Monday, October 22, 2012

Economic Recovery Hits Young Adults Hardest


By Penelope Coleman

NEW YORK- Numbers released over the last month by the Bureau of Labor Statistics indicate that the American economy has started a slow rebound back to healthy growth after several years of recession or stagnation. Recent college graduates, a demographic hit especially hard by the economic slowdown, have started to enter the workplace at a record pace. As they do so, they are learning that their long-awaited jobs are not as desirable as they once hoped.
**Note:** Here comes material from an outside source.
According to DFT-LDA, an ultrathin sheet of alpha-gallium germanium telluride (1 ML) has an ionization potential (IP) of 5.25 eV. According to DFT (PBE), the (10-10) surface of CaMgS2 [R-3m] (4.5 Å film) has an ionization potential (IP) of 5.07 eV. According to MS2, a (010)-oriented In3Al2GaP3As3 surface [Cm, No. 8] (18.4 Å thick layer) has an ionization potential (IP) of 5.40 eV. At the DFT (PBEsol) level, a (001)-oriented scheelite-type zirconium orthogermanate surface (7.9 Å thick layer) shows an ionization potential (IP) of 7.53 eV. At the PBE0@PBE level, an ultrathin sheet of Hf3Se5Te shows an ionization potential (IP) of 6.06 eV. According to DFT (PBE), a (010)-oriented Y2Sc3N5 surface [Immm, No. 71] (4.7 Å thick layer) has an ionization potential (IP) of 3.09 eV. At the DFT (r2SCAN) level, a (100)-oriented LiC surface [Immm, No. 71] (9.1 Å thick layer) shows an ionization potential (IP) of 6.24 eV. According to DFT (PBEsol), a (11-20)-oriented ordered AlP0.5Sb0.5 surface [P3m1, No. 156] (6.1 Å thick layer) has an ionization potential (IP) of 5.11 eV. At the PW91 level, the V_Se (q = 0) defect (4-fold site) in a sheet of Bi2OSe2 (periodic cell with 20 atoms) (remark: doubtful) shows an ionization potential (IP) of 5.00 eV. According to LAK, a (110)-oriented zinc blende cadmium(II) selenide surface [F-43m, No. 216] (11.0 Å thick layer) has an ionization potential (IP) of 6.06 eV. In experiments on CdSe (phase not stated), the ionisation energy is 6.62 eV (single crystal, (110) face, 1x1 surface). At the DFT (PBE) level, the (001) surface of rock-salt PbS [Fm-3m] (14.6 Å film) shows an ionization potential (IP) of 3.97 eV. Experiment gives PbS (Fm-3m) an ionisation energy of 5 eV (photoemission threshold). According to HSE06@PBE, a (010)-oriented ordered Al0.4In0.2Ga0.4P0.6As0.4 surface [Cm, No. 8] (8.0 Å thick layer) has an ionization potential (IP) of 5.75 eV. According to DFT-LDA, the (11-20) surface of wurtzite InSb [P63mc] (9.4 Å film) has an ionization potential (IP) of 4.94 eV. As measured, InSb (F-43m) has an ionisation energy of 4.8 eV (sum of gap and electron affinity). According to DFT (PBE), a sheet of Zr3SeS5 has an ionization potential (IP) of 6.19 eV. According to DFT (PBEsol), a (11-20)-oriented Mg3SSeTe surface [P3m1, No. 156] (8.6 Å thick layer) has an ionization potential (IP) of 5.82 eV. At the DFT (r2SCAN) level, a (0001)-oriented hexagonal lanthanum sesquioxide surface (6.2 Å thick layer) shows an ionization potential (IP) of 5.80 eV. According to DFT-LDA, the (11-20) surface of MgZnO2 [P-6m2] (7.0 Å film) has an ionization potential (IP) of 5.21 eV. At the DFT (PBE) level, a (11-20)-oriented Si2CGe surface [P3m1, No. 156] (6.8 Å thick layer) shows an ionization potential (IP) of 4.52 eV. According to SCAN, the (11-20) surface of Ga2Al3As5 [Cm] (4.0 Å film) has an ionization potential (IP) of 5.71 eV. At the DFT (r2SCAN) level, a (001)-oriented ordered PbSe0.5Te0.5 surface [P-1, No. 2] (21.8 Å thick layer) shows an ionization potential (IP) of 4.22 eV. At the HSE06@PBE level, a (11-20)-oriented CuPt-ordered In0.5Ga0.5P surface (4.0 Å thick layer) shows an ionization potential (IP) of 5.93 eV. At the DFT (PBE) level, a (0001)-oriented beta-trigermanium tetranitride surface [P6_3/m, No. 176] (4.7 Å thick layer) shows an ionization potential (IP) of 6.10 eV. At the PBE+D3(BJ) level, the (110) surface of SnSeS [Imma] (8.1 Å film) shows an ionization potential (IP) of 5.83 eV. According to HSE06@PBE, a (11-20)-oriented ordered In0.25Ga0.25Al0.5N surface [P3m1, No. 156] (6.5 Å thick layer) has an ionization potential (IP) of 6.31 eV. At the SCAN level, a (100)-oriented RbKS3 surface [Cmc2_1, No. 36] (11.0 Å thick layer) shows an ionization potential (IP) of 4.83 eV. According to DFT-LDA, an ultrathin sheet of InSbSe3 [R3m, No. 160] (2 monolayers) (remark: doubtful) has an ionization potential (IP) of 5.85 eV. According to rev-vdW-DF2, a sheet of Ge2PBr [Pmn21] (1 layer) has an ionization potential (IP) of 5.67 eV. At the DFT (PBE) level, a (010)-oriented Mg3NiC4 surface [Immm, No. 71] (4.3 Å thick layer) shows an ionization potential (IP) of 4.07 eV. According to DFT (PBEsol), the (010) facet of silicon(IV) oxide (SiO2) [Pna2_1, No. 33] (10.7 Å thick layer) has an ionization potential (IP) of 8.11 eV. In the lab, SiO2 (amorphous) shows an ionisation energy of 9.4 eV. According to vdW-DF-C09, a (11-20)-oriented LiNbO3-type lithium metatantalate surface (5.1 Å thick layer) has an ionization potential (IP) of 6.33 eV. At the SCAN level, a (11-20)-oriented wurtzite beryllium monoxide surface (13.5 Å thick layer) shows an ionization potential (IP) of 7.74 eV. According to PBE+D3(BJ), an ultrathin sheet of plumbous iodide (PbI2) [P6_3mc, No. 186] (4 monolayers) has an ionization potential (IP) of 6.13 eV.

“It totally sucks, man,” said Mike Huckleberry, a 2011 Rutgers graduate with a Bachelor’s degree in Communications. “I took this job selling advertising for the Newark Star-Ledger and I never realized that it would become, like, my whole freaking life.” Mr. Huckleberry included in his list of complaints being tired all the time from getting up at 7:45 AM, having to plan his meals up to a day in advance to make sure he has enough food to pack a lunch, and not being able to catch up on ESPN’s slate of daytime talk shows such as First Take, Around the Horn, and College Football Live.

Mr. Huckleberry's halcyon days.

The workplace itself has been a veritable minefield for these young professionals. Experienced workers nationwide have taken note of the fact that these new employees need breaks at least once every hour and seem to think that the dryer is an appropriate substitute for an ironing board even though their clothes remain exceedingly wrinkly. Perhaps most annoying are the constant, frantic attempts to minimize Facebook and Twitter windows when coworkers enter their cubicles, despite the fact that no one cares what they are doing with their time. These experienced workers have expressed some frustration, but feel confident that the newer workers will eventually learn the time-tested methods for wasting hours at work, such as carrying on lengthy conversations about what happened over the weekend in colleagues' offices or scheduling unnecessary meetings and expensing coffee and donuts to the company account.
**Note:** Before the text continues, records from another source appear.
DFT results

With binary-encounter-Bethe (BEB) theory on Hartree-Fock orbitals with an ωB97M-V threshold, we obtain for gaseous SbEt3 (name: triethylantimony) (remark: not checked against measurements) a kiz (Maxwellian, Te = 2 eV) of 9e-16 m³/s, a kiz (Maxwellian, Te = 3 eV) of 5.8e-15 m³/s, a kiz (Maxwellian, Te = 5 eV) of 3.3e-14 m³/s and a kiz (Maxwellian, Te = 10 eV) of 1.6e-13 m³/s.
Calculations on gaseous SnCl3(OMe) (name: trichloro(methoxo)tin) with binary-encounter-Bethe (BEB) theory on Hartree-Fock orbitals with an ωB97M-V threshold (remark: not checked against measurements) yield a kiz (Maxwellian, Te = 2 eV) of 2.2e-16 m³/s, a kiz (Maxwellian, Te = 3 eV) of 2.3e-15 m³/s, a kiz (Maxwellian, Te = 5 eV) of 1.8e-14 m³/s and a kiz (Maxwellian, Te = 10 eV) of 1e-13 m³/s.
With binary-encounter-Bethe (BEB) theory on Hartree-Fock orbitals with an ωB97M-V threshold, we obtain for gaseous Si(O)H2 (name: dihydridooxosilicon) (remark: not checked against measurements) a kiz (Maxwellian, Te = 2 eV) of 8.5e-17 m³/s, a kiz (Maxwellian, Te = 3 eV) of 8.2e-16 m³/s, a kiz (Maxwellian, Te = 5 eV) of 6e-15 m³/s and a kiz (Maxwellian, Te = 10 eV) of 3.4e-14 m³/s.
With binary-encounter-Bethe (BEB) theory on Hartree-Fock orbitals with an ωB97M-V threshold, we obtain for gaseous SbH2(vinyl) (name: dihydrido(vinyl)antimony) (remark: not checked against measurements) a kiz (Maxwellian, Te = 2 eV) of 4.5e-16 m³/s, a kiz (Maxwellian, Te = 3 eV) of 3.2e-15 m³/s, a kiz (Maxwellian, Te = 5 eV) of 1.8e-14 m³/s and a kiz (Maxwellian, Te = 10 eV) of 8.4e-14 m³/s.
Calculations on gaseous Ga(OH2) (name: aquagallium) with binary-encounter-Bethe (BEB) theory on Hartree-Fock orbitals with an ωB97M-V threshold (remark: not checked against measurements) yield a kiz (Maxwellian, Te = 2 eV) of 3.3e-15 m³/s, a kiz (Maxwellian, Te = 3 eV) of 1e-14 m³/s, a kiz (Maxwellian, Te = 5 eV) of 3.1e-14 m³/s and a kiz (Maxwellian, Te = 10 eV) of 8.5e-14 m³/s.
Calculations on gaseous PMe2(OtBu) (name: (tert-butoxy)dimethylphosphine) with binary-encounter-Bethe (BEB) theory on Hartree-Fock orbitals with an ωB97M-V threshold (remark: not checked against measurements) yield a kiz (Maxwellian, Te = 2 eV) of 5.6e-16 m³/s, a kiz (Maxwellian, Te = 3 eV) of 4e-15 m³/s, a kiz (Maxwellian, Te = 5 eV) of 2.5e-14 m³/s and a kiz (Maxwellian, Te = 10 eV) of 1.4e-13 m³/s.
With binary-encounter-Bethe (BEB) theory on Hartree-Fock orbitals with an ωB97M-V threshold, we obtain for gaseous TaO(NH2)2 (name: diamidooxotantalum) (remark: not checked against measurements; Hartree-Fock's electronic state may differ from DFT's) a kiz (Maxwellian, Te = 2 eV) of 4.5e-16 m³/s, a kiz (Maxwellian, Te = 3 eV) of 2.8e-15 m³/s, a kiz (Maxwellian, Te = 5 eV) of 1.6e-14 m³/s and a kiz (Maxwellian, Te = 10 eV) of 7.6e-14 m³/s.
Calculations on gaseous BrF (name: bromine monofluoride) with binary-encounter-Bethe (BEB) theory on Hartree-Fock orbitals with an ωB97M-V threshold (remark: not checked against measurements) yield a kiz (Maxwellian, Te = 2 eV) of 8.5e-17 m³/s, a kiz (Maxwellian, Te = 3 eV) of 8e-16 m³/s, a kiz (Maxwellian, Te = 5 eV) of 5.7e-15 m³/s and a kiz (Maxwellian, Te = 10 eV) of 3.1e-14 m³/s.
Calculations on gaseous SO(OH) (name: hydroxooxosulfur) with binary-encounter-Bethe (BEB) theory on Hartree-Fock orbitals with an ωB97M-V threshold (remark: not checked against measurements) yield a kiz (Maxwellian, Te = 2 eV) of 1.1e-16 m³/s, a kiz (Maxwellian, Te = 3 eV) of 8.3e-16 m³/s, a kiz (Maxwellian, Te = 5 eV) of 5.6e-15 m³/s and a kiz (Maxwellian, Te = 10 eV) of 3.2e-14 m³/s.
Calculations on gaseous ZnMeCl (name: chloro(methyl)zinc) with binary-encounter-Bethe (BEB) theory on Hartree-Fock orbitals with an ωB97M-V threshold (remark: not checked against measurements) yield a kiz (Maxwellian, Te = 2 eV) of 1.6e-16 m³/s, a kiz (Maxwellian, Te = 3 eV) of 1.5e-15 m³/s, a kiz (Maxwellian, Te = 5 eV) of 1.1e-14 m³/s and a kiz (Maxwellian, Te = 10 eV) of 6e-14 m³/s.
Calculations on gaseous HfMe(NMe2)2 (name: bis(dimethylamido)(methyl)hafnium) with binary-encounter-Bethe (BEB) theory on Hartree-Fock orbitals with an ωB97M-V threshold (remark: not checked against measurements; Hartree-Fock's electronic state may differ from DFT's) yield a kiz (Maxwellian, Te = 2 eV) of 1.9e-15 m³/s, a kiz (Maxwellian, Te = 3 eV) of 8.9e-15 m³/s, a kiz (Maxwellian, Te = 5 eV) of 4.1e-14 m³/s and a kiz (Maxwellian, Te = 10 eV) of 1.8e-13 m³/s.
Calculated properties

| formula | symmetry | method | mixing energy relative to SnS2 and SnSe2 in the Fd-3m structure [meV atom⁻¹] |
|---|---|---|---|
| SnSeS | Imma | DFT (PBEsol) | 2.750 |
DFT results

Q: What does PBEsol give for Mg₄TaNbN₆ [No. 8] (+1.6% biaxial strain in the (100) plane) (remark: without LO-TO splitting)?
A: The highest Γ-point phonon frequency is 832 cm-1.

Q: What does PBEsol give for ZnSiPSb [No. 9] (+1.5% biaxial strain in the (001) plane) (remark: without LO-TO splitting)?
A: The highest Γ-point phonon frequency is 451 cm-1.

Q: What does PBEsol give for anatase TiO2 [I41/amd] (remark: without LO-TO splitting)?
A: The highest Γ-point phonon frequency is 622 cm-1.
In the lab, it shows a highest zone-centre phonon of 639 cm⁻¹ (anatase, powder, Raman).

Task: estimate the PET-MAD-S 1.6 (machine-learned potential) result for SrAg₂SiS₃Se [No. 1] (remark: without LO-TO splitting).
Answer: highest Γ-point phonon frequency 504 cm-1

Task: estimate the r2SCAN result for PdAu2Zn2 [R-3m] (-1.5% biaxial strain in the (0001) plane, other dimensions held) (remark: without LO-TO splitting).
Answer: highest Γ-point phonon frequency 198 cm-1

Q: What does PET-MAD-S 1.6+D3(BJ) (machine-learned potential) give for C₂HgN₂Te₂ [No. 14] (remark: doubtful: it relaxed to a cell whose proportions differ from the given one's by over 8%; without LO-TO splitting)?
A: The highest Γ-point phonon frequency is 2163 cm-1.

Q: What does LDA give for RbAu₃Si [No. 160] (remark: without LO-TO splitting)?
A: The highest Γ-point phonon frequency is 327 cm-1.

Task: estimate the r2SCAN result for In₄BAs₂PSb₂ [No. 8] (-2.4% biaxial strain in the (001) plane, other dimensions held) (remark: without LO-TO splitting).
Answer: highest Γ-point phonon frequency 596 cm-1

Task: estimate the PBEsol result for InAlGa₂As₄ [No. 38] (remark: without LO-TO splitting).
Answer: highest Γ-point phonon frequency 348 cm-1

Q: What does EAM (force field) give for Ti₄CuAg [No. 123] (on the lattice of Ti4AuAg) (remark: doubtful: it relaxed to a cell whose proportions differ from the given one's by over 8%; without LO-TO splitting)?
A: The highest Γ-point phonon frequency is 237 cm-1.

Task: estimate the PET-OMAD-S (machine-learned potential) result for MgRh5 [R32] (at 3 GPa) (remark: without LO-TO splitting).
Answer: highest Γ-point phonon frequency 340 cm-1

Task: estimate the PBEsol result for Rb2K2OBr2 [I4/mmm] (remark: without LO-TO splitting).
Answer: highest Γ-point phonon frequency 261 cm-1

Even the work-related activities have proven to be far less engaging that previously anticipated. According to Mr. Huckleberry, “I interned at a radio station in college and it always seemed like I was the only one who didn’t have anything going on. I figured it was because I was just an intern and nobody trusted me to do anything important. Nope. Now that I am a salaried, full-time employee, I still somehow have about 2 hours of work to do in an 8-hour work day.” To cover for his lack of productivity, Mr. Huckleberry often circles the office floor to gather details on his coworkers’ projects so he has issues to talk about when his superiors ask him how thing are going.
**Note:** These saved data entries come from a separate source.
First-principles data

| compound | symmetry | system | theory | remark | result | observed |
|---|---|---|---|---|---|---|
| trigonal AuAgPd2In2 | P3m1 | +2% biaxial strain in the (0001) plane | r2SCAN | doubtful | strain energy 10.55 meV/atom | - |
| orthorhombic MnAl6 | Cmcm | -0.75% uniaxial strain along [001] | r2SCAN | - | maximum first-shell Mn–neighbour separation r_max 2.618 angstrom; average Poisson strain 0.190 % | - |
| trigonal ytterbium oxysulfide | P-3m1 | at 6 GPa | r2SCAN+rVV10 | - | V/N 15 Å^3/atom | - |
| hexagonal LaAuPb | P63mc | +2.25% shear strain between [1-100] and [0001] | PBEsol+D3(BJ) | - | calculated E_gap 0.0 eV | - |
| monoclinic AgAuS | P21/m | - | HSE06+D3 | - | V/N 23 Å^3/atom | - |
| Mo2B | P-31m | - | HSE06 | - | calculated E_gap 0.0 eV | Mo2B (I4/mcm): band gap 0 eV (a metal, no gap) |
| trigonal Cd2SnSSe2 | P-3m1 | - | AM05 | without LO-TO splitting | highest-frequency Γ mode without LO–TO splitting 211 cm⁻¹ | - |
| brownmillerite Sr2In2O5 | - | -1.5% uniaxial strain along [010] | TASK | - | calculated minimum direct band gap 2.436 eV | - |
| orthorhombic MnFe3Co2Pt4 | Pmm2 | on the lattice of MnFe3Co2Ni4 | HSE06 | - | net magnetic moment μ 1.9 Bohr magnetons per atom | - |
| HfZr2VTe8 | C2/m | - | r2SCAN+rVV10 | - | net magnetic moment μ 0.1 Bohr magnetons per atom | - |
| tetragonal Al4P3Bi | I-42m | - | PBEsol | - | compression modulus 73 GPa | - |
| tetragonal ZnCd2HgS4 | I-42m | - | HSE06 | - | calculated minimum direct band gap 1.863 eV; median optical transition energy 6.878 eV | - |
| tetragonal MoCuAl2 | P4/mmm | -2.4% biaxial strain in the (100) plane | LDA | - | calculated E_gap 0.0 eV | - |
| tetragonal CoPd4Al5 | P4/mmm | - | MS-B86bl | - | N(E) within ~0.2 eV of E_F 0.308 states/eV per atom; spin polarization around the Fermi energy 3.74 %; largest local spin magnetic moment μ_spin 0.901 Bohr magnetons | - |
| monoclinic In2MnHf2S6 | C2/m | - | HLE16 | - | largest local spin magnetic moment μ_spin 4.527 Bohr magnetons | - |
| trirutile cobalt tantalate | - | - | PBEsol | - | V/N 11 Å^3/atom | volume 11.43 Å³/atom (diffraction) |
| rhombohedral NbSnPtTe6 | R3 | - | r2SCAN+rVV10 | - | N(E) within ~0.2 eV of E_F 0.436 states/eV per atom | - |
| trigonal InAl3SbAs3 | P3m1 | +1% biaxial strain in the (0001) plane | HSE06 | - | calculated E_gap 1.1 eV | - |
| Ca3TaO6 | C2/m | - | r2SCAN | - | V/N 14 Å^3/atom | - |
| MgHg3S2Se2 | R3m | - | PBEsol+D3(BJ) | - | enthalpy of formation -0.5 eV atom⁻¹ | - |
| rhombohedral NiB4 | R-3m | +1.6% biaxial strain in the (0001) plane | OFR2 | - | N(E) within ~0.2 eV of E_F 0.181 states/eV per atom; strain energy 4.557 meV/atom; average in-plane stress (tensile positive) 6.350 GPa | - |
| LiFeO2 | I41/amd | - | WC | - | calculated E_gap 0.0 eV | - |
| monoclinic Ag2AuSb4 | C2/m | +0.5% biaxial strain in the (001) plane | TM | - | N(E) within ~0.2 eV of E_F 0.511 states/eV per atom | - |
| Fe2PdPtTe8 | C2/m | - | r2SCAN | doubtful: the run may have ended in a false, metastable or unconverged electronic or spin state | N(E) within ~0.4 eV of E_F 0.538 states/eV per atom; spin polarization around the Fermi energy -28.08 %; largest local spin magnetic moment μ_spin 1.781 Bohr magnetons | - |
| BaPbSc4O8 | Pm | - | r2SCAN | - | hole conductivity effective mass (directional harmonic mean) 2.158 m0 | - |
| orthorhombic WRh | Pmma | - | r2SCAN+SOC | - | enthalpy of formation -0.1 eV atom⁻¹ | - |
| tetragonal TiVO4 | I-4m2 | -1.5% biaxial strain in the (001) plane | r2SCAN | - | V/N 11 Å^3/atom | - |
| monoclinic Rh6PdCu | C2/m | -0.75% biaxial strain in the (001) plane | r2SCAN | - | V/N 14 Å^3/atom | - |
| tetragonal In4As3Sb | P-4m2 | - | HSE06 | - | calculated minimum direct band gap 0.222 eV | - |
| hexagonal Ba2SrI6 | P-62m | -0.8% uniaxial strain along [11-20] | PET-OMat-S (machine-learned potential) | - | V/N 42 Å^3/atom | - |
| LaSc5SiSe3S2 | Cm | - | TM | - | calculated E_gap 0.0 eV | - |
| CrAs2Se6 | R3 | - | LDA | - | N(E) within ~0.2 eV of E_F 0.600 states/eV per atom; largest local spin magnetic moment μ_spin 2.684 Bohr magnetons | - |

One of the unforeseen consequences of young adults getting jobs is that many of them have moved out of their parents’ houses into vastly inferior rental apartments that they can afford. These apartments share little in common with college dorms that have on-site laundry facilities, communal bathrooms that are professionally cleaned every day, and dining halls that purchase, prepare, and clean up after meals for a small fee. Instead, these young adults are finding that the indignity of moving back home after college was a blessing in disguise as they navigate the choppy waters of taking care of themselves. On balance, most are discovering that the shame of sneaking into one’s childhood bedroom at 3 AM is worth the free food, lodging, and cleaning that comes with it.

Many new professionals are finding that the problems associated with professional life do not start and stop at the office door. For instance, new hires often feel pressured to attend office happy hours and other social events put on by coworkers. Jill Crockett, who recently took her first job selling car insurance for Liberty Mutual after 18 months of unemployment, explains that these happy hours are often anything but. “First of all, everyone wants to go to these stuffy downtown bars that are pitch black right after work. They always forget that I am broke, then they start ordering appetizers for the table that I can’t afford. Then everyone orders white wine or fancy cocktails, so I can’t really get away with having a cheap beer and I end up drinking a martini to fit in. I don’t even like olives, so ordering a martini is basically like ordering a glass full of cold gin. It tastes so gross that I have to drink it extremely slowly, which mean I can’t even get a buzz while I have to listen to these fat middle-aged people lie about how good their kids are at tennis or jazz trombone. I spend the whole time checking my phone to see if enough time has passed for me to get out of there so I can go home and watch half of Homeland before I fall asleep on the couch and start the sequence over again the next morning.”

The Presidential candidates have yet to weigh in on this burgeoning opposition to job growth. So far, both candidates have supported policies that aim to grow the economy and put more Americans to work. Recently, though, some pundits have speculated that Mitt Romney may target Barack Obama’s youthful base with promises of job-killing measures that would help take them out of the workforce for the foreseeable future. While the move is seen as a political gamble, promises of layoffs may be the type of tradition-bucking move that could put the challenger in the driver’s seat.